According to the forum post about a long-only trading strategy, how far back do PsychSignal's datasets date?
READING PASSAGE section start
Back to Community
Long-only Trading Strategy with NLP derived Social Media Sentiment - Tear Sheet Attached

Hey all,

Trader mood indices attempt to measure the emotional pulse of the markets; How bullish are traders on $GOOG? or How bearish are traders on $SPY? and Are people equally bullish and bearish on $AAPL?

In order to see what trader mood indices might look like in a trading strategy, I collaborated with the folks over at PsychSignal and backtested a trading strategy based off their data.

The strategy is pretty simple. The PsychSignal dataset is derived from a natural language processing engine that detects bullish/bearish trader moods from raw messages. I follow the BULLISH indicators within the NASDAQ 100 to create a long-only strategy. The raw messages that the scores are based off of are from Stocktwits - you can check out previous work with them here.

PsychSignal has datasets that date back to 2009 with sources like StockTwits, Twitter, T3Live Chat and other private stock chat rooms.
READING PASSAGE section end
INFORMATION SUPPLIED section start
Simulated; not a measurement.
{"formula": "CuGeSbO5", "space_group": "C2/c", "property": "orbital make-up of the electronic states", "method": {"name": "r²SCAN, with Löwdin's projections of the states", "program": "our DFT code", "known_error": "In our tests on 61 crystals, our DFT code and VASP agreed within 0.05 eV on a centre and 1 point on a share nine times in ten, but another choice of orbitals often changes a share by 10 to 60% of itself, and typically moves a centre by 0.1 eV, or by 0.3 for an early metal's d and 0.7 for a metal's p."}, "notes": ["Our DFT code projects the states on free atoms' orbitals, made orthogonal by Löwdin's method, and our own script averages over energy, so counts and shares are approximate.", "A shell's centre is the mean energy of the middle 80% of its filled states, over all its element's atoms, and its marks are the means around their 10% and 90% points. Its count includes its share of the bonds, so a formally empty shell has one too.", "What a shell has below the lowest energy that is counted, as in the 2s bands of N, O and F, is left out, so its count can be short.", "Energies are from the valence-band top, and states are counted down to −12 eV, or −17 for Ge 4s and Sb 5s. A shell may have gaps between its marks, so its centre is a mean and needn't be a level. Weight in a distant band can pull a mark far out, and the centre too.", "The shares of the highest filled and the lowest empty state are means over any states that are degenerate with them. Those within 0.3 eV can differ, since a flatter band nearby can outweigh that state.", "The rest of the states lies in shells that aren't named, such as most elements' outer s, or in no orbital, as between the atoms. Most metals' empty p shells aren't projected on, so their neighbours' counts and shares take in part of that weight.", "These states are calculated without spin–orbit coupling, which would split Sb 5p.", "The remaining notes are on the crystal's structure and ground state.", "r²SCAN binds monovalent Cu in oxides too weakly against divalent Cu and the metal, by about 0.1 eV for each Cu atom in our test against measurement. So it makes Cu₂O unstable against CuO and Cu, though the real one is stable.", "r²SCAN puts Cu's and Ag's filled d levels too high, so such a compound's gap is typically 0.8 to 1.5 eV too narrow, and can close."], "values": {"filled_shells": {"Cu 3d": {"electrons_per_atom": 9.7, "centre_eV": -0.93, "lower_mark_eV": -2.2, "upper_mark_eV": -0.3}, "Ge 4s": {"electrons_per_atom": 0.6, "centre_eV": -10.38, "lower_mark_eV": -12.1, "upper_mark_eV": -6.9}, "Ge 4p": {"electrons_per_atom": 1.0, "centre_eV": -7.21, "lower_mark_eV": -8.8, "upper_mark_eV": -4.9}, "Sb 5s": {"electrons_per_atom": 0.7, "centre_eV": -11.16, "lower_mark_eV": -12.4, "upper_mark_eV": -5.8}, "Sb 5p": {"electrons_per_atom": 1.1, "centre_eV": -7.85, "lower_mark_eV": -9.8, "upper_mark_eV": -5.3}, "O 2p": {"electrons_per_atom": 5.0, "centre_eV": -5.53, "lower_mark_eV": -8.8, "upper_mark_eV": -3.7}}, "shares_within_0.3_eV_of_the_valence_band_top_percent": {"Cu 3d": 76, "O 2p": 13, "Sb 5s": 1, "Sb 5p": 1, "the rest": 9}, "shares_within_0.3_eV_of_the_conduction_band_bottom_percent": {"Cu 3d": 41, "O 2p": 22, "Sb 5s": 16, "Ge 4s": 8, "Sb 5p": 1, "the rest": 14}, "shares_of_the_highest_filled_state_percent": {"Cu 3d": 76, "O 2p": 17, "the rest": 7}, "shares_of_the_lowest_empty_state_percent": {"Cu 3d": 63, "O 2p": 17, "Sb 5s": 8, "Ge 4s": 4, "the rest": 7}}, "structure": {"cell": {"a": 6.121, "b": 9.282, "c": 7.301, "beta": 113.44}, "sites": [["Cu", "4e", 0, 0.3143, 0.25], ["Ge", "4e", 0, 0.7017, 0.25], ["Sb", "4a", 0, 0, 0], ["O", "4e", 0, 0.0811, 0.25], ["O", "8f", 0.1543, 0.1835, 0.6435], ["O", "8f", 0.1876, 0.4085, 0.9419]], "relaxed_in": "r²SCAN", "starting_structure": "a calculated one from the Alexandria database"}, "ground_state": {"method": "r²SCAN", "program": "our DFT code", "energy_above_hull_meV_per_atom": 86, "magnetic_order": "none"}, "run_times": {"this_property": ["Our DFT code, r²SCAN single point with density of states (16 atoms, 384 k-points, 1,296-point k-mesh for the density of states): 39 s on 16 vCPUs (AMD EPYC)."]}}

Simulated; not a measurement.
{"material": "amorphous Hf₅₄La₄₆ oxynitride with 33% N", "nominal_atomic_percent": {"Hf": 21.43, "La": 18.26, "N": 19.9, "O": 40.41}, "how_its_cells_were_made": "The learned potential PET-MAD-S 1.6 cooled 6 melts of about 100 atoms (starting temperature 4300 to 4500 K) at 94 to 99 K/ps, with its pressure corrected to DFT's, to 45% of their starting temperature, and then to 300 K in a few ps. VASP, in r²SCAN+rVV10 without spin, then relaxed each glass's atoms and volume at 0 K. Springs kept the hot anions from pairing. So fast a quench leaves more disorder than a real glass has, and the composition may really crystallise or unmix.", "cell": "Number 3 of 6. One cell's values scatter about the glass's.", "atoms_in_the_cell": {"Hf": 22, "La": 18, "N": 20, "O": 41}, "structure": {"method": "A learned potential's quench, last relaxed in r²SCAN+rVV10 by our DFT code.", "cubic_cell_side_angstrom": 11.507, "positions_angstrom": {"Hf": [[1.21, 7.49, 9.71], [3.11, 4.46, 9.99], [3.53, 5.1, 1.48], [8.4, 4.14, 0.37], [1.06, 5.96, 6.76], [9.56, 6.03, 3.31], [0.89, 5.13, 3.46], [7.79, 9.37, 10.84], [1.41, 7.55, 1.26], [9.37, 4.97, 6.3], [10.97, 0.8, 7.48], [6.92, 11.51, 2.44], [4.63, 10.37, 0.42], [4.15, 7.51, 10.85], [9.27, 10.56, 5.6], [3.77, 6.19, 4.56], [9.87, 6.85, 10.83], [4.18, 6.65, 7.64], [1.52, 10.84, 1.11], [5.78, 0.37, 5.88], [10.31, 8.5, 8.03], [7.16, 6.47, 9.08]], "La": [[0.97, 0.46, 4.51], [5.83, 10.1, 8.44], [7.16, 7.96, 5.65], [0.61, 8.19, 4.46], [9.31, 2.11, 3.71], [0.25, 2.81, 0.97], [9.89, 9.51, 2.19], [4.14, 9.54, 3.88], [7.84, 2.59, 7.94], [6.78, 7.28, 1.79], [3.32, 3.06, 6.4], [5.48, 2.01, 10.49], [4.26, 2.03, 2.82], [6.58, 4.14, 4.48], [11.09, 4.15, 9.21], [9.18, 0.98, 10.8], [2.27, 9.66, 7.23], [2.25, 1.11, 9.52]], "N": [[7.24, 10.48, 6.05], [10.28, 0.9, 5.61], [11.31, 6.72, 2.47], [4.05, 3.59, 0.22], [7.65, 2.79, 10.48], [10.04, 2.0, 8.8], [0.02, 7.94, 11.34], [2.26, 5.53, 8.32], [8.62, 8.08, 9.39], [11.03, 6.65, 8.98], [5.83, 8.86, 10.89], [10.2, 4.84, 11.34], [1.51, 0.75, 7.34], [8.49, 3.32, 5.67], [6.0, 7.64, 7.71], [3.03, 7.42, 6.03], [2.99, 9.06, 0.42], [8.26, 5.17, 8.01], [2.48, 6.6, 2.95], [2.44, 6.23, 11.31]], "O": [[10.12, 10.52, 7.61], [5.65, 0.67, 0.94], [4.88, 6.51, 0.94], [8.02, 5.08, 2.28], [1.45, 3.26, 10.34], [4.51, 4.54, 3.24], [7.63, 5.92, 11.04], [10.9, 6.02, 4.99], [0.64, 9.26, 8.93], [2.69, 1.97, 4.45], [8.75, 8.12, 0.64], [9.36, 8.47, 6.26], [0.47, 7.92, 6.79], [2.01, 4.91, 5.2], [3.78, 2.91, 8.84], [4.73, 5.17, 6.16], [5.36, 7.4, 4.01], [8.17, 5.92, 4.96], [11.27, 4.41, 6.94], [3.3, 8.13, 8.98], [7.0, 2.0, 3.02], [4.42, 10.54, 6.41], [7.63, 11.02, 9.73], [10.72, 4.02, 3.14], [8.57, 11.16, 3.58], [10.79, 9.97, 4.36], [3.24, 11.44, 1.83], [9.43, 2.43, 1.17], [5.98, 1.04, 7.8], [8.65, 7.86, 3.3], [0.73, 0.42, 11.14], [4.88, 5.87, 9.55], [4.25, 11.31, 10.14], [0.39, 0.65, 2.25], [1.86, 3.93, 2.17], [5.35, 0.02, 3.85], [2.11, 10.01, 4.86], [0.86, 9.35, 2.23], [5.29, 2.37, 5.36], [8.28, 10.78, 0.89], [5.84, 9.69, 2.07]]}}, "density": {"method": "The volume that VASP's r²SCAN+rVV10 gave after the learned potential's quench.", "known_error": "It was 4% from the measured density (root mean square) in 45 oxide glasses and dense films.", "g_per_cm3": 8.02}, "thermal_conductivity": {"method": "Calculated by the harmonic theory of Allen and Feldman, in r²SCAN+rVV10 without spin, by our plane-wave PAW DFT code. That relaxed the cell's atoms again at its volume, to 0.003 eV/Å, and found its force constants by perturbation theory, at 500 eV and Γ. They were interpolated to 4×4×4 wavevectors, with the long-ranged forces of the Born charges. A mode's diffusivity sums its couplings to the others by the heat flux, and we gave that sum's delta function a Gaussian's standard deviation of 0.94 meV, which is four spacings of the lower half of the modes. The modes have Bose–Einstein statistics, and the structure is frozen at every temperature. Anharmonicity, the long free paths of sound waves, any electrons' heat and a film's interfaces are left out.", "known_error": "It usually reads low, and it failed its check on films. For about 55 bulk oxide glasses at room temperature, it gave a median 0.8 of the measured value, and 0.65 to 1.1 for eight in ten. About a quarter of those were measured as diffusivities, which we multiplied by our own heat capacities. For 19 oxide and nitride films the median was 0.8 too, but that range was 0.5 to 1.6, and it predicted the changes between one laboratory's films no better than assuming none. In–Zn and In–Ga–Zn oxides read 0.45 to 0.75, and no oxide of Hf or Zr could be checked. Other temperatures are nearly unchecked, and the cold values can be much lower still, as Si₃N₄'s was at 100 K.", "at_300_k_w_per_m_k": 0.742, "along_x_y_and_z_at_300_k_w_per_m_k": [0.767, 0.679, 0.78], "by_temperature_w_per_m_k": {"100 K": 0.407, "150 K": 0.538, "200 K": 0.632, "250 K": 0.697, "300 K": 0.742, "400 K": 0.796, "500 K": 0.826, "600 K": 0.843}}, "dielectric_response": {"method": "Perturbation theory in r²SCAN+rVV10 by our DFT code, on a shifted 2×2×2 mesh, with the ions' part from the harmonic modes at Γ. One soft mode can dominate that part in a cell.", "known_error": "These weren't themselves checked against measurements. In 356 oxide cells both constants were a median 2% above those of a method in VASP, whose static constant erred by about 25% against measured oxides. That one was 1.6 to 1.8 times too high for five of nine films with much La or Zr, and only 0.4 to 0.6 of the four highest measured constants, those of Nb₂O₅, SrTa₂O₆, LaLuO₃ and a bismuth borate.", "electronic_dielectric_constant": 5.23, "static_dielectric_constant": 26.9, "mean_born_charges_e": {"Hf": 4.56, "La": 4.21, "N": -3.25, "O": -2.71}}, "run_times": ["r²SCAN+rVV10 relaxation, perturbation theory with a field and Allen–Feldman sums in our DFT code (101 atoms): 1,175 s on 16 vCPUs (AMD EPYC)."]}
INFORMATION SUPPLIED section end
### SOLUTION
They date back to 2009.